Baseball: Test Of Time.

Tim TwymanContributor IApril 29, 2009

PHOENIX - APRIL 29:  Starter Doug Davis #49 of the Arizona Diamondbacks pitches against the Chicago Cubs at Chase Field on April 29, 2009 in Phoenix, Arizona. The Diamondbacks defeated the Cubs 10-0.  (Photo by Christian Petersen/Getty Images)

Time anyone? Have you recently been to a Major League or Minor League Baseball game? How about a college baseball game? High school baseball game? Little League baseball game?

Did you have time on your hands to go? In an absolute world, baseball is proven against time.

It is the only team game that doesn't have a time clock. No worries about the end of the first half, or quarter. No shot clock. Can you imagine a pitcher having to get off his next pitch within a certain period of time or there was an infraction of some sort. How about the batter having to get into the batters box before a shot clock expired?

Baseball has proven against time. It is the grand old game, our national past time. No worries about what time the game will end. When it's over, it's over. It may be a pitchers duel that lasts only a couple of hours or it may be an extra inning affair that goes into the wee hours of the morning. No one cares how long it takes.

The batter adjusting his batting gloves, the pitcher picking up the rosin bag, a stroll over to the pitcher's mound by a fellow infielder to talk strategy and the ball being tossed around the infield as an out has just been made. These are just a few of the nuances that take place during a single baseball game.

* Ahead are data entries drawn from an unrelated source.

Computed values

Q: What does r2SCAN ΔSCF on r2SCAN+rVV10 geometries give for an F atom (bonded to 3 Mo of the surface) of the adsorbed product of the step WF6 → WF5* + F* on bare Mo(110) (coverage 0.89 per nm²) (remark: not checked against measurements; the product may have lower forms)?
A: The ΔBE(F 1s) vs. F bonded to W in WF6(g) (adsorbate-free surface work function Φ added) is -4.11 eV, the initial-state component of the F 1s binding energy shift with respect to F bound to W in gaseous WF6, vacuum-referenced by adding the adsorbate-free surface's work function is -0.88 eV and the F 1s core-level shift minus its initial-state part, both relative to F bonded to W in gas-phase WF6 and with the adsorbate-free surface work function added is -3.23 eV.

Task: estimate the r2SCAN+rVV10 result for a single Ag adatom at a close-packed step of Cu(100).
Answer: total-energy difference, adatom at the base of the step minus adatom on the terrace -0.407 eV

Q: What does r2SCAN-D4//ωB97X-D3(BJ) give for the gas-phase ion-pair formation e⁻ + AlBr3(PMe3) → AlBr3⁻ + PMe3⁺ + e⁻ (remark: not checked against measurements)?
A: The thermochemical threshold Eth(0 K) is 7.51 eV.

Task: estimate the transition-state theory on HSE06-D3(BJ)//r2SCAN+rVV10 result for the reaction Si-H* + MoO2Br2 → Si-Br* + MoHO2Br on dimerized Si(100)-(2×1) surface saturated with one H atom per dimer atom (1.18 nm² slab cell, gas phase at 10 Pa) (remark: r2SCAN+rVV10 missed its lab check on sticking probabilities; with estimated vibrations).
Answer: lg(r_net / s⁻¹) per site, competing pathways excluded, T = 150 °C -4.9, lg(r_net / s⁻¹) per site, competing pathways excluded, T = 250 °C -4.2, lg(r_net / s⁻¹) per site, competing pathways excluded, T = 350 °C -3.7 and lg(r_net / s⁻¹) per site, competing pathways excluded, T = 450 °C -3.3

Q: What does harmonic transition-state theory on optB88-vdW//rev-vdW-DF2 give for BH2F(ads) → BH2(ads) + F(ads) on the W(110) surface (remark: the same calculation in rev-vdW-DF2 missed its lab check on barriers)?
A: The log₁₀ of the forward rate constant kf (s⁻¹) at 200 °C is 7.6, the log₁₀ of the forward rate constant kf (s⁻¹) at 300 °C is 8.5, the log₁₀ of the forward rate constant kf (s⁻¹) at 400 °C is 9.1, the log10 of the reverse rate coefficient in s⁻¹ per surface site at 300 °C, for unit coverages of the reacting species is 5.8 and the log10 of the reactive sticking probability at 300 °C is 0.0.

Q: What does HSE06-D3(BJ)//r2SCAN+rVV10 give for the reaction Y* + 3 F* + SiI4(g) → Y vacancy + YF2I(g) + SiFI3(g) at a top Y atom (originally bonded to 8 F) on (010) YF3 (simulation cell with a 1.66 nm² cross-section parallel to the surface) (remark: r2SCAN+rVV10 missed its lab check on which materials etch)?
A: The energy of the overall reaction per atom removed is 5.52 eV.

Q: What does ωB97M-V//ωB97X-D3(BJ) give for the gas-phase dissociative electron attachment e⁻ + BMe2(PH3) → BMe2⁻ + PH3 (remark: not checked against measurements)?
A: The thermochemical threshold Eth(0 K) is 0.81 eV.

Task: estimate the rev-vdW-DF2//r2SCAN+rVV10 result for the reaction Al* + 3 F* + 2 Hacac(g) → Al vacancy + AlF(acac)2(g) + 2 HF(g) at a top Al atom (originally bonded to 2 O and 2 F) on am-Al2O3 with 7.2 F per nm² of surface (simulation cell with a 1.11 nm² cross-section parallel to the surface) (remark: r2SCAN+rVV10 missed its lab check on which materials etch; one patch of a glass that a learned potential made; the surface is metastable, as it has a lower form).
Answer: energy of the overall reaction per atom removed 1.89 eV

Q: What does r²SCAN give for Zn_Ga in InGaZnO4 (space group P2/m) (cation-ordered structure, lowest-energy configuration for each charge state) (remark: not checked against measurements)?
A: The relaxation volume in charge state -1 with the Fermi level at the valence band maximum is 1.3 Å³, the relaxation volume (charge state -1, electron reservoir at the CBM) is -1.9 Å³, the dE_f/dε_∥ ((001) biaxial strain, tension positive, charge state -1, EF = E_VBM) is -79 meV/% and the slope of defect formation energy vs. tensile strain, uniaxial stress along [100], charge -1, Fermi level at the valence band edge is -8 meV/%.

Q: What does r2SCAN+rVV10 give for Y-doped wurtzite AlN with Y on 16.7% of cation sites ((0001) film, +1% biaxial strain, one Al40Y8N48 SQS, lowest-barrier unconstrained switching path found, 48 f.u.) (remark: not checked against measurements)?
A: The barrier height for polarization switching is 61.7 meV per formula unit.

Task: estimate the B2GP-PLYP-D3(BJ)//ωB97X-D3(BJ) result for the gas-phase dissociation AsH(NMe2) → AsH + NMe2 (remark: not checked against measurements).
Answer: bond dissociation energy (BDE) at 0 K 2.38 eV

Task: estimate the r2SCAN+rVV10//rev-vdW-DF2 result for the reaction Mo((CH3)3CN)* → Mo* + (CH3)3CN* on Si-terminated tetragonal MoSi2(112) (remark: this method puts whole depositions too far uphill).
Answer: reaction energy with each species adsorbed separately 0.32 eV

Q: What does PBEsol give for a 5-atom indium nucleus on the surface of monolayer MoS2 (most stable configuration found, no reaction with the surface) (remark: the same calculation in r2SCAN+rVV10 missed its lab check; a larger cell may hold a lower, longer shape)?
A: The cluster binding energy per atom vs. separated adatoms on the surface (positive = bound) is 0.56 eV, the binding energy of one atom to the rest of the adsorbed cluster, relative to an isolated adatom (positive if bound) is 0.62 eV, the Eb/n relative to isolated gas-phase atoms (positive = bound) is 1.85 eV and the fragmentation energy into adsorbed clusters of 3 and 2 atoms is 1.48 eV.

Q: What does rev-vdW-DF2 give for Rh2Al5 (space group P63/mmc) (remark: not checked against measurements)?
A: The harmonic-level free energy change on formation from the elements at 200 °C is -0.715 eV per atom, the harmonic-level free energy change on formation from the elements at 300 °C is -0.712 eV per atom and the harmonic-level free energy change on formation from the elements at 400 °C is -0.709 eV per atom.

Q: What does LDA give for the polar Pca2₁ phase of ZrO2 with 6.25 cat.% Y and compensating vacancies on 1.56% of O sites, the Y filling adjacent cation planes perpendicular to b in turn (zero stress, Zr30Y2O63 supercell, homogeneous switching with the polar and spacer layers exchanging roles) (remark: the same calculation in r2SCAN+rVV10 missed its lab check; real films switch at far lower fields)?
A: The intrinsic coercive field from the maximum slope of the switching path, forward is 9.5 MV/cm and the Ec (intrinsic, max. path slope, backward) is 8.1 MV/cm.

Q: What does LAK + Boltzmann transport with a constant relaxation time give for CuAu-type MgIn (at the r2SCAN equilibrium geometry) (remark: the same calculation in r2SCAN missed its lab check on Hall coefficients for a constant mean free path; the mean Hall coefficient's sign depends on the scattering that is assumed)?
A: The 295 K ordinary Hall coeff. (low field, B along a, − for electrons, + for holes) is -0.184 ×10⁻¹⁰ m³/C, the ordinary part of the weak-field Hall coefficient at 295 K for H//c (RH < 0 if electron-like) is -0.019 ×10⁻¹⁰ m³/C and the directional mean of the ordinary Hall coefficient for ωcτ ≪ 1 at 295 K (RH < 0 for electrons) is -0.129 ×10⁻¹⁰ m³/C.

Task: estimate the r²SCAN result for Li_i–Li_Ga in GaN (charge -1, Cs symmetry, local vibrational mode: the 8th highest of 9 found about its light atoms, in a phonon gap) (remark: further local modes may be missing).
Answer: fraction of the mode's kinetic energy on the defect Li atom that is closer to its nearest N 0.57, fractional contribution to the mode's kinetic energy from the defect lithium atom whose nearest nitrogen neighbour is further away 0.09, fractional contribution to the mode kinetic energy from a Ga neighbour 2.33 Å away from the Li of the defect 0.04 and angle between the c axis and the displacement of the defect Li atom with the shorter nearest-N distance 87 deg

Q: What does B2GP-PLYP-D3(BJ)//ωB97X-D3(BJ) give for the gas-phase dissociative electron attachment e⁻ + SiF3(NHtBu) → SiF3⁻ + NHtBu (remark: not checked against measurements)?
A: The thermochemical threshold Eth(0 K) is 2.54 eV.

Q: What does scalar-relativistic MP2 give for the H–Mn pair (neutral atoms, isolated) (lowest state found, E(AB) − E(A) − E(B)) (remark: not checked against measurements)?
A: The pair potential V(r) at r = 0.05 Å is 5047.6 eV, the pair potential V(r) at r = 0.07 Å is 3203.7 eV, the pair potential V(r) at r = 0.1 Å is 1902.6 eV, the pair potential V(r) at r = 0.125 Å is 1346.1 eV, the pair potential V(r) at r = 0.15 Å is 1002.6 eV and the pair potential V(r) at r = 0.2 Å is 608.8 eV.

Q: What does RPBE + transition-state theory with a kT/h prefactor give for an ordinary bond between two As atoms in the near-interface region of Al2O3 on (001)-oriented, As-terminated In0.5Ga0.5As (1.2 Å into the In0.5Ga0.5As from interface 1, the upper As-terminated (001) face of In0.5Ga0.5As against Al2O3, total charge 0, reaction: among the atoms of As-As + H2, a step that breaks As-As and H-H and forms As-H and As-H) (remark: one path at one site in one model; a more direct path may be much lower; not checked against measurements)?
A: The log10 kf (kf in s⁻¹, ZPE-corrected) at 125 °C is 0.8, the log10 kf (kf in s⁻¹, ZPE-corrected) at 400 °C is 6.0, the common logarithm of the zero-point-corrected back-reaction rate in s⁻¹ at 125 °C is 6.5 and the common logarithm of the zero-point-corrected back-reaction rate in s⁻¹ at 400 °C is 9.4.

Q: What does PBEsol give for LiSr2Ge3 (space group Pnnm) (r2SCAN structure, axes c < a < b)?
A: The resistivity–mean free path product for transport along a, constant-λ approximation is 79.8 ×10⁻¹⁶ Ω m², the resistivity–mean free path product for transport along b, constant-λ approximation is 970 ×10⁻¹⁶ Ω m², the (ρ₀λ)_c, constant mean free path is 20.1 ×10⁻¹⁶ Ω m² and the ρλ product (constant mean free path, from the direction-averaged conductivity) is 47.4 ×10⁻¹⁶ Ω m².

Q: What does PBE0-D3(BJ) give for the gas-phase reaction Al(CH3)I2 → AlI + CH3I (remark: the same calculation in ωB97M-V missed its lab check on main-group barriers)?
A: The activation enthalpy of an individual reaction step at 298 K is 369.1 kJ/mol and the one-step entropy of activation (298 K, 1 bar) is 13 J/(mol K).

Task: estimate the ωB97X-D3(BJ) result for gaseous BH2I⁺ (doublet, cation of: iodoborane).
Answer: zero-point vibrational energy 0.523 eV

Task: estimate the transition-state theory on optB88-vdW//r2SCAN+rVV10 result for the reaction O-H* + Hf(NMe2)4 → O-Hf(NMe2)3* + HNMe2 (Hf(NMe2)4 = tetrakis(dimethylamido)hafnium) at a full inhibitor layer of butyltrihydroxysilane (bound by Si(nBu)(OH)3 + H* → SiC4H11O2* + H2O; 2.8 per nm²) on amorphous SiO2 surface with an OH density of 4.1 nm⁻² (1.45 nm² slab cell, gas phase at 10 Pa) (remark: not checked against measurements; an unconfirmed saddle; one patch of a glass that a learned potential made; the slab has a lower form; with estimated vibrations).
Answer: log10(k/s⁻¹) from the adsorbed state at 250 °C 3.5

The funny thing is, this takes place at any level of competition. Only the ages, faces, towns, cities and teams take the stage. Baseball does not need a time clock, nor will it ever need one. It is fine just as it is. If there is ever a clock used in baseball, it will be the one that everyone looks back on to see how baseball has progressed through the ages and will continue into the future.